By the Constitution and the statute enacted in pursuance thereof, the appellate jurisdiction of such courts is limited to cases of which the District and County Courts have original or appellate jurisdiction. There is another rule of law applicable to all Appellate Courts to the effect that it is necessary for a litigant who undertakes to prosecute an appeal to present a transcript which shows affirmatively that the Appellate Court has jurisdiction to entertain and consider the appeal. In view of that rule and the constitutional limitation of this court's jurisdiction to civil cases of which the District or County Court has jurisdiction, it is absolutely necessary, as a prerequisite to the jurisdiction of this court, for the transcript to show that the court from which the appeal is prosecuted had jurisdiction of the case; and when it is discovered that the transcript fails to show such jurisdictional facts, it becomes the duty of this court to dismiss the appeal. (Bomar v. Legg Tindall, 101 S.W. 839, 46 Texas Civ. App. 176[46 Tex. Civ. App. 176], and cases there cited.) In fact, it was held by our Supreme Court in Horan v. Wahrenberger, 9 Tex. 314, when there was no such constitutional limitation upon the jurisdiction of that court, that a judgment rendered by the Supreme Court in an appeal from a judgment rendered by the District Court in a case in which the latter court was without jurisdiction, was null and void. It was there held that, inasmuch as the District Court had no jurisdiction of the subject matter, that the appeal from its judgment to the Supreme Court did not confer upon that court jurisdiction, and therefore its judgment was a nullity.
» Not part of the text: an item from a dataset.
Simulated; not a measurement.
{"material": "PtCd", "space_group": "P4/mmm (123)", "method": "Plane-wave PAW DFT in our DFT code, on a perfect, fully ordered crystal, which may really be disordered, or stable only at another pressure or temperature. The main method, r²SCAN, relaxed it at 0 K within its space group, and searched its primitive cell for a lower electronic or magnetic state. Its Fermi surface is in r²SCAN, PBEsol, LAK (the meta-GGA of Lebeda, Aschebrock and Kümmel), HSE06 and r²SCAN with spin–orbit coupling, all from that structure and any moments, with no further search. Spin–orbit coupling is left out unless it's named. The interpolated bands were cut into sheets at a row of energies, for a thermal mean at 295 K, and Chambers's formula was summed over the electrons' semiclassical orbits on them, without magnetic breakdown. Except in any section on phonons, the scattering isn't calculated. Every state is assumed to have either the same mean free path λ or the same relaxation time, whose size then cancels from the weak-field Hall coefficient.", "definitions": "The Hall tensor R is that of E = (R B) × J, and is negative for electrons. Its mean is a third of its trace. The Hall density is 1/|eR|, from that mean, and counts the carriers only for a single round pocket. ρλ is the resistivity times an equal path, and its mean is that of the mean conductivity. The Hall mobility is the size of the mean R over the mean resistivity, so in an anisotropic metal it mixes directions. It's left out where the anisotropy is extreme, or puts it above the mobility for every choice of axes. The ballistic conductance is per area of the named plane. x lies along a, y in the plane of a and b, and z at right angles to both.", "tests": "Our tests, as shares of a Hall tensor's largest component (or of 0.5e-10 m³/C, if that is more), for assumed scattering: in the main method, finer meshes and sheets moved 4,153 metals' tensors at 0 K by a median 0.2%, nine in ten by 1% or less, and the worst by 56%. Coarser sheets, which stand in where the usual ones fail, moved about 60 mostly small cells' at 295 K by a median of under 1% (the larger ones' by under 2%), and by up to 13%, but for 145% in the most anisotropic. In PBEsol, VASP with BoltzTraP2 repeated 128 cells of up to 8 atoms within a median 3% for equal paths and 5% for equal times, though a tenth were over about 20% off, and the worst 74%. The finer settings moved the mean transverse magnetoresistance at 100 T nm by a median 0.3% of itself and up to 10%, and the coarser ones by up to 7%, where it's over 0.001%. HSE06's k-mesh is twice as coarse as the others', and neither it nor the phonons' meshes were tested.", "lab_check": "Our Hall coefficients missed their lab check, which was fixed beforehand for equal paths. In 15 nonmagnetic compounds at room temperature, two of them silicides and none an aluminide, the main method's differed from the measured ones by a median 61%, with one sign wrong, and 5 of 14 elements' signs were wrong too. For equal times the compounds' differed by 56%, with no sign wrong. With the phonons' own scattering they differed by 39%, with no sign wrong, in the 14 that gave a value. Most of the measurements are of films or were read off figures, and three doubtful ones were left out. Other studies of three of our worst misses, which we looked for only afterwards, differ from those used by up to tenfold and lie nearer to ours, so these figures may overstate our errors up to twofold.", "series": ["Crystals in P4/mmm with 1 Pt and 1 X in the primitive cell: Hall coefficients"], "doubts": ["Some of these results are doubtful; see the notes after them."], "with_the_phonons'_scattering": {"method": "The linearised Boltzmann equation was solved at 295 K, at each functional's own 0 K lattice and without spin–orbit coupling, with harmonic phonons and their couplings from density-functional perturbation theory. It leaves out thermal expansion, anharmonicity, defects and all other scattering. The mean free path is ρλ over the resistivity, averaged over three axes.", "by_method": {"r²SCAN": {"Hall_coefficient_1e-10_m3_C": {"field along a": -0.684, "field along c": 1.55, "mean": 0.061}, "resistivity_uohm_cm": {"along a": 4.47, "along c": 2.67, "mean": 3.65}, "mean_free_path_nm": 30.5, "cell_lengths_A": [2.977, 2.977, 3.841]}, "PBEsol": {"Hall_coefficient_1e-10_m3_C": {"field along a": -0.604, "field along c": 1.74, "mean": 0.178}, "resistivity_uohm_cm": {"along a": 4.29, "along c": 2.53, "mean": 3.48}, "mean_free_path_nm": 30.7, "Hall_mobility_cm2_V_s": 5.1, "cell_lengths_A": [2.944, 2.944, 3.837]}, "RPBE": {"Hall_coefficient_1e-10_m3_C": {"field along a": -0.801, "field along c": 1.33, "mean": -0.09}, "resistivity_uohm_cm": {"along a": 5.56, "along c": 3.21, "mean": 4.47}, "mean_free_path_nm": 26.0, "cell_lengths_A": [3.031, 3.031, 3.917]}}, "the_resistivity's_lab_check": "This method missed its lab check. At room temperature the main method differed from the measured phonon-limited resistivities of 9 compounds by a factor of 1.7 on average. Studies of one compound can differ by 70%. It differed from 16 less certain values, most of which include defects' resistance, by a factor of 1.9 on average (15 too low).", "notes_on_the_results": {"doubts": ["With the phonons' scattering, the methods disagree on the mean Hall coefficient's sign."]}}, "Hall_coefficient_at_295_K_for_assumed_scattering_1e-10_m3_C": {"r²SCAN": {"equal_mean_free_paths": {"field along a": -0.531, "field along c": 4.0, "mean": 0.978}, "equal_relaxation_times": {"field along a": -0.456, "field along c": 1.18, "mean": 0.088}}, "PBEsol": {"equal_mean_free_paths": {"field along a": -0.401, "field along c": 4.03, "mean": 1.07}, "equal_relaxation_times": {"field along a": -0.383, "field along c": 1.35, "mean": 0.195}}, "LAK": {"equal_mean_free_paths": {"field along a": -0.612, "field along c": 3.93, "mean": 0.9}, "equal_relaxation_times": {"field along a": -0.512, "field along c": 1.03, "mean": 0.002}}, "HSE06": {"equal_mean_free_paths": {"field along a": -0.649, "field along c": 3.12, "mean": 0.609}, "equal_relaxation_times": {"field along a": -0.535, "field along c": 1.1, "mean": 0.009}}, "r²SCAN with spin–orbit coupling": {"equal_mean_free_paths": {"field along a": -0.6, "field along c": 4.02, "mean": 0.941}, "equal_relaxation_times": {"field along a": -0.434, "field along c": 1.44, "mean": 0.189}}}, "its_mean_for_equal_paths": {"sign": "All 5 methods with a value have it positive, though they share that assumption.", "range_across_methods_1e-10_m3_C": 0.461, "as_percent_of_their_mean_size": 51.0}, "by_band_in_r²SCAN_for_equal_paths": {"about": "The bands near the Fermi level, upwards in energy, but for those with next to no part. Two that a screw axis sticks together on a face of the zone count as one.", "bands": [{"percent_of_the_conductivity": 5.5, "part_of_the_mean_Hall_coefficient_1e-10_m3_C": 0.8}, {"percent_of_the_conductivity": 47.0, "part_of_the_mean_Hall_coefficient_1e-10_m3_C": 1.08}, {"percent_of_the_conductivity": 47.5, "part_of_the_mean_Hall_coefficient_1e-10_m3_C": -0.902}]}, "magnetoresistance": {"about": "The rise of the resistivity in a field, in % and to no finer than 0.001, for equal paths. It depends only on the field times the path. A mean is over fields and currents along x, y and z. These values have no lab check.", "transverse_mean": {"r²SCAN": {"100 T nm": 0.46, "1000 T nm": 17.0}, "PBEsol": {"100 T nm": 0.46, "1000 T nm": 18.0}, "LAK": {"100 T nm": 0.46, "1000 T nm": 17.0}, "HSE06": {"100 T nm": 0.44, "1000 T nm": 16.0}, "r²SCAN with spin–orbit coupling": {"100 T nm": 0.41, "1000 T nm": 17.0}}, "longitudinal_mean": {"r²SCAN": {"100 T nm": 0.096, "1000 T nm": 2.0}, "PBEsol": {"100 T nm": 0.096, "1000 T nm": 2.0}, "LAK": {"100 T nm": 0.097, "1000 T nm": 2.0}, "HSE06": {"100 T nm": 0.097, "1000 T nm": 2.0}, "r²SCAN with spin–orbit coupling": {"100 T nm": 0.061, "1000 T nm": 1.7}}, "in_r²SCAN_at_100_T_nm": {"field along x": {"current along x": 0.095, "current along y": 0.34, "current along z": 0.27}, "field along y": {"current along x": 0.34, "current along y": 0.095, "current along z": 0.27}, "field along z": {"current along x": 0.77, "current along y": 0.77, "current along z": 0.098}}}, "Fermi_surface": {"r²SCAN": {"rho_lambda_1e-16_ohm_m2": {"along a": 12.6, "along c": 9.32, "mean": 11.3}, "mean_speed_1e5_m_s": 12.2, "ballistic_conductance_1e15_S_m2": {"(001)": 0.764, "(100)": 0.656, "(110)": 0.599, "(101)": 0.668, "(111)": 0.64}}, "PBEsol": {"rho_lambda_1e-16_ohm_m2": {"along a": 12.8, "along c": 9.12, "mean": 11.3}, "mean_speed_1e5_m_s": 11.4, "ballistic_conductance_1e15_S_m2": {"(001)": 0.777, "(100)": 0.653, "(110)": 0.595, "(101)": 0.668, "(111)": 0.639}}, "LAK": {"rho_lambda_1e-16_ohm_m2": {"along a": 12.4, "along c": 9.49, "mean": 11.3}, "mean_speed_1e5_m_s": 12.5, "ballistic_conductance_1e15_S_m2": {"(001)": 0.753, "(100)": 0.66, "(110)": 0.604, "(101)": 0.671, "(111)": 0.645}}, "HSE06": {"rho_lambda_1e-16_ohm_m2": {"along a": 14.0, "along c": 9.09, "mean": 11.8}, "mean_speed_1e5_m_s": 14.2, "ballistic_conductance_1e15_S_m2": {"(001)": 0.773, "(100)": 0.612, "(110)": 0.548, "(101)": 0.638, "(111)": 0.602}}, "r²SCAN with spin–orbit coupling": {"rho_lambda_1e-16_ohm_m2": {"along a": 13.1, "along c": 9.68, "mean": 11.7}, "mean_speed_1e5_m_s": 11.4, "ballistic_conductance_1e15_S_m2": {"(001)": 0.734, "(100)": 0.632, "(110)": 0.572, "(101)": 0.644, "(111)": 0.614}}}, "at_0_K": {"Hall_coefficient_1e-10_m3_C": {"r²SCAN": {"equal_mean_free_paths": {"field along a": -0.531, "field along c": 4.03, "mean": 0.989}, "equal_relaxation_times": {"field along a": -0.457, "field along c": 1.19, "mean": 0.092}}}, "largest_change_of_a_component_with_finer_meshes_and_sheets_in_r²SCAN": {"equal_mean_free_paths": {"1e-10_m3_C": 0.006, "percent_of_the_largest_component": 0.2}, "equal_relaxation_times": {"1e-10_m3_C": 0.0, "percent_of_the_largest_component": 0.0}}}, "copper_calculated_likewise": {"Hall_coefficient_at_295_K_1e-10_m3_C": {"with_the_phonons'_scattering": {"r²SCAN": -0.399, "PBEsol": -0.389, "RPBE": -0.477}, "equal_mean_free_paths": {"r²SCAN": -0.357, "PBEsol": -0.358, "LAK": -0.35, "HSE06": -0.375}, "equal_relaxation_times": {"r²SCAN": -0.452, "PBEsol": -0.453, "LAK": -0.444, "HSE06": -0.472}}, "transverse_magnetoresistance_at_100_T_nm_percent": {"r²SCAN": 0.027, "PBEsol": 0.027, "LAK": 0.027, "HSE06": 0.028}}, "structure_in_r²SCAN": {"conventional_cell": {"lengths_A": [2.9768, 2.9768, 3.8414], "angles_deg": [90.0, 90.0, 90.0]}, "primitive_vectors_A": [[2.9768, 0.0, 0.0], [0.0, 2.9768, 0.0], [0.0, 0.0, 3.8414]], "fractional_sites": [["Pt", 0.0, 0.0, 0.0], ["Cd", 0.5, 0.5, 0.5]]}, "notes_on_the_results": {"doubts": ["The mean Hall coefficient's sign depends on the scattering: r²SCAN's for equal paths is the opposite of that for the phonons' own scattering in RPBE, and so may be wrong."]}, "run_times": ["r²SCAN relaxation of the crystal, with a search for lower electronic states, in our DFT code (2 atoms): 31 s on 32 vCPUs (AMD EPYC).", "r²SCAN Fermi sheets at 295 K, with their orbits in a magnetic field, in our DFT code (2 atoms): 252 s on 16 vCPUs (Intel Xeon).", "r²SCAN Fermi sheets at 0 K, with their orbits in a magnetic field, in our DFT code, 2 runs (2 atoms): 22 to 43 s each on 16 vCPUs (AMD EPYC, AMD EPYC 9755).", "PBEsol Fermi sheets at 295 K, with their orbits in a magnetic field, in our DFT code (2 atoms): 58 s on 16 vCPUs (AMD EPYC).", "LAK Fermi sheets at 295 K, with their orbits in a magnetic field, in our DFT code (2 atoms): 123 s on 16 vCPUs (Intel Xeon).", "HSE06 Fermi sheets at 295 K, with their orbits in a magnetic field, in our DFT code (2 atoms): 33 s on 16 vCPUs (AMD EPYC).", "r²SCAN with spin–orbit coupling Fermi sheets at 295 K, with their orbits in a magnetic field, in our DFT code (2 atoms): 131 s on 16 vCPUs (AMD EPYC 9755).", "r²SCAN phonons and their Hall coefficient, in our DFT code (2 atoms): 281 s on 32 vCPUs (AMD EPYC).", "PBEsol relaxation of the crystal, with a search for lower electronic states, in our DFT code (2 atoms): 51 s on 32 vCPUs (AMD EPYC 9755).", "PBEsol phonons and their Hall coefficient, in our DFT code (2 atoms): 147 s on 32 vCPUs (AMD EPYC).", "RPBE relaxation of the crystal, with a search for lower electronic states, in our DFT code (2 atoms): 26 s on 32 vCPUs (Intel Xeon).", "RPBE phonons and their Hall coefficient, in our DFT code (2 atoms): 514 s on 32 vCPUs (Intel Xeon)."]}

If that be the correct general rule of law, then, most assuredly, when the Constitution limits appellate jurisdiction to such cases as the trial court has jurisdiction of, the Appellate Court can acquire no jurisdiction when the trial court was without jurisdiction. In the case at bar, as the amount in controversy is less than $200, the trial court did not have original jurisdiction. It might have acquired jurisdiction if the case was tried by and appealed from a justice of the peace court, but the transcript fails to show such state of facts.

This being the condition of the record, this court is without jurisdiction, and the appeal will be dismissed at appellant's cost.